For Russell, sustainable fishing is about good business – his catch can fetch NZ$50 to NZ$70 (€33 to €47) per kilogram – as well as being ethical. “People are willing to pay more for fish caught in a sustainable manner. They are willing to pay more for quality,” he says. “We catch less and get more for it and that makes sense to me.”

Fishing is a lifestyle as well as a job though. “We have the best office in the world out here,” says Daniel. “It’s always changeable and always a challenge. If I won the lottery it wouldn’t change much – I’d just have a better boat.”

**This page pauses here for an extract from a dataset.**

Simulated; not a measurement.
{"formula": "CePa3O8", "space_group": "R-3m", "property": "magnetic ground state among collinear orders", "method": {"name": "r²SCAN", "program": "dft", "known_error": "On compounds of Ce, Yb and the actinides in our tests, it told rightly whether a magnet has a net moment or is an antiferromagnet in 29 of 41, and gave moments to 30 of 43 that have no magnetic order. Its competing phases and elements may have used any of our builds. Put on one zero, their energies agreed within 0.13 meV per atom in nine of ten, but about one magnetic run in fifty ended in another state."}, "notes": ["The moments are spins alone, and a site's is that within a sphere whose radius is about 0.4 of its atom's shortest bond.", "A label such as Pa1 counts that element's sites, in the structure's order.", "The values with spin–orbit coupling rest on a further run, with no atom moved and the spins started along c. All the others leave it out. A small change in Ce's spin doesn't show that the coupling matters little.", "The polarisation is averaged over about 0.1 eV.", "Few compounds of Pa have been made, so a missing competing phase is likelier than usual.", "r²SCAN leaves the 4f electron of trivalent Ce at the Fermi level, which can make an insulator a metal. A partly filled 4f shell has several states in r²SCAN, and a calculation can end in one that is up to 0.1 eV per atom above the lowest.", "A partly filled 5f shell has several states in r²SCAN, and a calculation can end in one that is up to 0.1 eV per atom above the lowest, with another gap and another ranking of the magnetic orders.", "The moments on protactinium are the spins alone, without the orbital moment, which opposes the spin and is usually as large or larger. The real moments on protactinium, and their order, may be quite different, or they may vanish.", "r²SCAN can give a metal moments that are too large, or that the real one lacks, and can choose the wrong order.", "The moment on Ce is the spin alone, without the orbital moment, which opposes the spin and is usually larger."], "caution": "Some of these results are doubtful; see the notes after them.", "values": {"magnetic_order": "ferromagnetic", "kind_of_order_is_decided_in_this_method": false, "net_moment_μB_per_formula_unit": 3.0, "magnetisation_T": 0.21, "site_moments_μB": {"Ce": 0.88, "Pa1": 0.68, "Pa2": 0.41}, "spin_polarisation_at_fermi_level_percent": 98, "whole_band_gap_of_the_insulating_spin_eV": 4.15, "with_spin_orbit": {"sizes_of_spin_moments_μB": {"Ce": 0.87, "Pa": {"from": 0.33, "to": 0.5}}, "net_spin_moment_μB_per_formula_unit": 2.54}, "without_it_on_the_same_k_points": {"sizes_of_spin_moments_μB": {"Ce": 0.88, "Pa": {"from": 0.41, "to": 0.68}}, "net_spin_moment_μB_per_formula_unit": 3.0}, "list_of_orders": [{"order": "parallel spins", "energy_meV_per_magnetic_atom": 0}, {"order": "spins opposed in none of the Pa1–Pa1 pairs at 3.88 Å, none of the Pa2–Pa2 pairs at 3.88 Å, none of the Pa1–Pa2 pairs at 3.88 Å, 1/4 of the Pa2–Pa2 pairs at 6.72 Å and half of the Ce–Pa2 pairs at 3.87 Å", "energy_meV_per_magnetic_atom": 1.3}, {"order": "Ce opposed to Pa (spins opposed in none of the Pa1–Pa1 pairs at 3.88 Å, none of the Pa2–Pa2 pairs at 3.88 Å, none of the Pa1–Pa2 pairs at 3.88 Å, none of the Pa2–Pa2 pairs at 6.72 Å and all of the Ce–Pa2 pairs at 3.87 Å)", "energy_meV_per_magnetic_atom": 2.4}]}, "structure": {"cell": {"a": 3.877, "c": 37.99}, "sites": [["Ce", "3a", 0, 0, 0], ["Pa", "3b", 0, 0, 0.5], ["Pa", "6c", 0, 0, 0.2501], ["O", "6c", 0, 0, 0.0668], ["O", "6c", 0, 0, 0.1875], ["O", "6c", 0, 0, 0.3079], ["O", "6c", 0, 0, 0.4385]], "relaxed_in": "r²SCAN", "starting_structure": "a guess, made by putting other elements into another crystal's structure, and relaxing or resizing it with learned potentials"}, "ground_state": {"method": "r²SCAN", "program": "dft", "energy_above_hull_meV_per_atom": 15}, "notes_on_the_results": {"notes": ["By their coarse meshes of k-points, the list's energies can be several meV off.", "The crystal lies 15 meV per atom above another structure of this formula, one built by analogy in space group Cmmm.", "The magnetic order is undecided, since the lowest states are too close to rank with confidence. One of them has a net moment of 1.0 μB per formula unit, and the values are for another.", "This is the lowest state found from 13 collinear starts. The list's distances and energies, per Ce or Pa atom, are from rougher runs with fewer k-points, on the structure relaxed from parallel spins. The list leaves out further states, from +5.9 up.", "It is a half-metal, with its gap in the minority spin. r²SCAN puts the filled 5f levels of protactinium too high and the empty ones too low, which can close a gap, and then makes its magnetic order and spin polarisation unreliable. Such salts are usually insulators, so the real crystal may well have a gap.", "Spin–orbit coupling takes the ground state's density of states at the Fermi level from 0.44 to 0.59 per eV per atom."]}}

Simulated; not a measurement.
{"formula": "Ag3MnSc3Se8", "space_group": "R-3m", "property": "relaxed structure and formation energy", "method": {"name": "r²SCAN", "program": "dft", "known_error": "On magnetic metals in our tests, it missed measured formation enthalpies by 0.08 eV per atom and volumes by 2% on average. Its competing phases and elements may have used any of our builds. Put on one zero, their energies agreed within 0.13 meV per atom in nine of ten, but about one magnetic run in fifty ended in another state."}, "notes": ["A learned potential took the relaxation's first steps, and DFT finished it. No distortion of lower symmetry was looked for, except any that an order of spins or orbitals brings, so the crystal may be unstable against one.", "The hull is built from a list of measured and predicted phases of these elements, in the same method. Most of those were relaxed by a learned potential and then loosely by DFT, which in a few left the potential's cell as it was.", "In our tests the cohesive energies of 22 transition metals missed by 0.4 eV per atom on average, and a compound carries its elements' errors in proportion.", "A label such as Se1 counts that element's sites, in the structure's order.", "Our list of phases has no other structure of this formula, so none was compared.", "r²SCAN can give a metal moments that are too large, or that the real one lacks, and can choose the wrong order."], "caution": "Some of these results are doubtful; see the notes after them.", "values": {"formation_energy_eV_per_atom": -1.101, "energy_above_hull_meV_per_atom": 59, "cohesive_energy_eV_per_atom": 4.04, "band_gap_eV": 0.0, "states_at_fermi_level_per_eV_per_atom": 0.07, "unenhanced_sommerfeld_coefficient_mJ_per_K2_per_mol_of_atoms": 0.16, "density_g_per_cm3": 5.54, "volume_Å3_per_atom": 22.89, "magnetic_order": "antiferromagnetic", "kind_of_order_is_decided_in_this_method": true, "net_moment_μB_per_formula_unit": 0.0, "dimensions_of_bonding": 3, "is_polar": false, "nearest_neighbours_Å": {"Mn–Se": 2.56, "Sc–Se": 2.69, "Ag–Se": 2.86}, "neighbours": {"Ag": "6 Se (4 at 2.86 and 2 at 2.88 Å) [AgSe₆ octahedron, angles 79 to 101°]", "Mn": "6 Se at 2.56 Å [MnSe₆ octahedron]", "Sc": "6 Se (2 at 2.69 and 4 at 2.72 Å) [ScSe₆ octahedron, angles 83 to 97°]", "Se1": "3 Sc at 2.69 Å and 3 Ag at 2.88 Å", "Se2": "1 Mn at 2.56 Å, 2 Sc at 2.72 Å and 2 Ag at 2.86 Å"}, "shortest_distances_of_other_pairs_Å": {"Ag–Ag": 3.85, "Mn–Sc": 3.85, "Sc–Sc": 3.85}, "lowest_mixture_of_other_formulas": [{"formula": "AgScSe2", "space_group": "P-3m1", "share_of_atoms": 0.8, "formation_energy_eV_per_atom": -1.281, "structure_is_from": "the Materials Project"}, {"formula": "MnSe2", "space_group": "P-3m1", "share_of_atoms": 0.2, "formation_energy_eV_per_atom": -0.675, "structure_is_by_analogy": true}], "energy_above_that_mixture_meV_per_atom": 59}, "structure": {"cell": {"a": 7.705, "c": 20.035}, "sites": [["Ag", "9d", 0.5, 0, 0.5], ["Mn", "3a", 0, 0, 0], ["Sc", "9e", 0.5, 0, 0], ["Se", "6c", 0, 0, 0.2578], ["Se", "18h", 0.1568, 0.8432, 0.0735]], "relaxed_in": "r²SCAN", "before_relaxation": {"source": "a calculated one from the Alexandria database", "space_group": "R-3m", "cell": {"a": 7.695, "c": 20.347}, "sites": [["Ag", "9d", 0.5, 0, 0.5], ["Mn", "3a", 0, 0, 0], ["Sc", "9e", 0.5, 0, 0], ["Se", "6c", 0, 0, 0.2577], ["Se", "18h", 0.1554, 0.8446, 0.0728]]}}, "notes_on_the_results": {"notes": ["The states at the Fermi level are averaged over about 0.1 eV. Its bands overlap so little that this average may be what gives it most of them, so they and the Sommerfeld coefficient are only rough.", "Through its 6 Se, Ag shares edges with 4 Ag, 2 Mn and 4 Sc, and corners with 6 Sc. Through its 6 Se, Mn shares edges with 6 Ag and 6 Sc. Through its 6 Se, Sc shares edges with 4 Ag, 2 Mn and 4 Sc, and corners with 6 Ag.", "The formation energy is relative to fcc Ag, antiferromagnetic δ-Mn (lower in r²SCAN than its usual form), hcp Sc (ferromagnetic in r²SCAN, unlike the real metal; the moments lower that metal by about 40 meV per Sc atom) and trigonal Se.", "The MnSe₂ in the mixture lies 46 meV per atom below a measured form, which is in space group Pa-3 (COD 1010097).", "It has no gap, as the valence and conduction bands overlap, by at least 0.08 eV.", "Its bands, in r²SCAN, touch or overlap only slightly, and that functional can close a real gap."]}, "run_times": {"relaxation_and_ground_state": ["The learned potential PET-OMat, first guess at the structure, which DFT may not use (15 atoms): 14 s on 4 vCPUs (AMD EPYC).", "r²SCAN single point, 2 runs (15 atoms, spin-polarised): 14 s (3×3×3 k-mesh) and 20 s (100 k-points, light settings) on 4 vCPUs (AMD EPYC).", "r²SCAN single point, 7 runs (spin-polarised): from 8 s (15 atoms, 128 k-points, light settings) to 45 s (30 atoms, 200 k-points) on 16 vCPUs (AMD EPYC), summing to 3.0 min.", "r²SCAN relaxation, 2 runs (spin-polarised): 20 s (15 atoms, 5×5×5 k-mesh, 5 steps) and 69 s (30 atoms, 200 k-points, 4 steps) on 16 vCPUs (AMD EPYC).", "r²SCAN single point with band energies, 2 runs (30 atoms, 200 k-points, spin-polarised): 53 s (bands at 9 k-points) and 63 s (bands at 48 k-points) on 16 vCPUs (AMD EPYC).", "Together these used 1.8 vCPU-hours."]}}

The Harvey family’s favourite on-board dish is snapper tartar with salsa; here is their recipe. 

Snapper tartar
Serves 4

700g snapper fillet (or other white fish), roughly chopped
1 large mango, finely diced
1 kiwi fruit, finely diced
½ a red onion, finely diced
200g fresh tomatoes, diced   2 or more tbsps of lemon juice
Handful of coriander, roughly chopped
Handful of fresh chillies, finely diced
5ml fish sauce 


  1. Place the mango, kiwi fruit, onion, tomato and lemon juice in a bowl and stir to combine.
  2. Add some chilli and a decent pinch of coriander, then two dashes of fish sauce, and stir.
  3. Add remaining chilli, lemon, coriander and fish sauce to taste (Daniel likes it hot and sour).
  4. Mix with the raw fish, leave to marinate for five minutes then serve.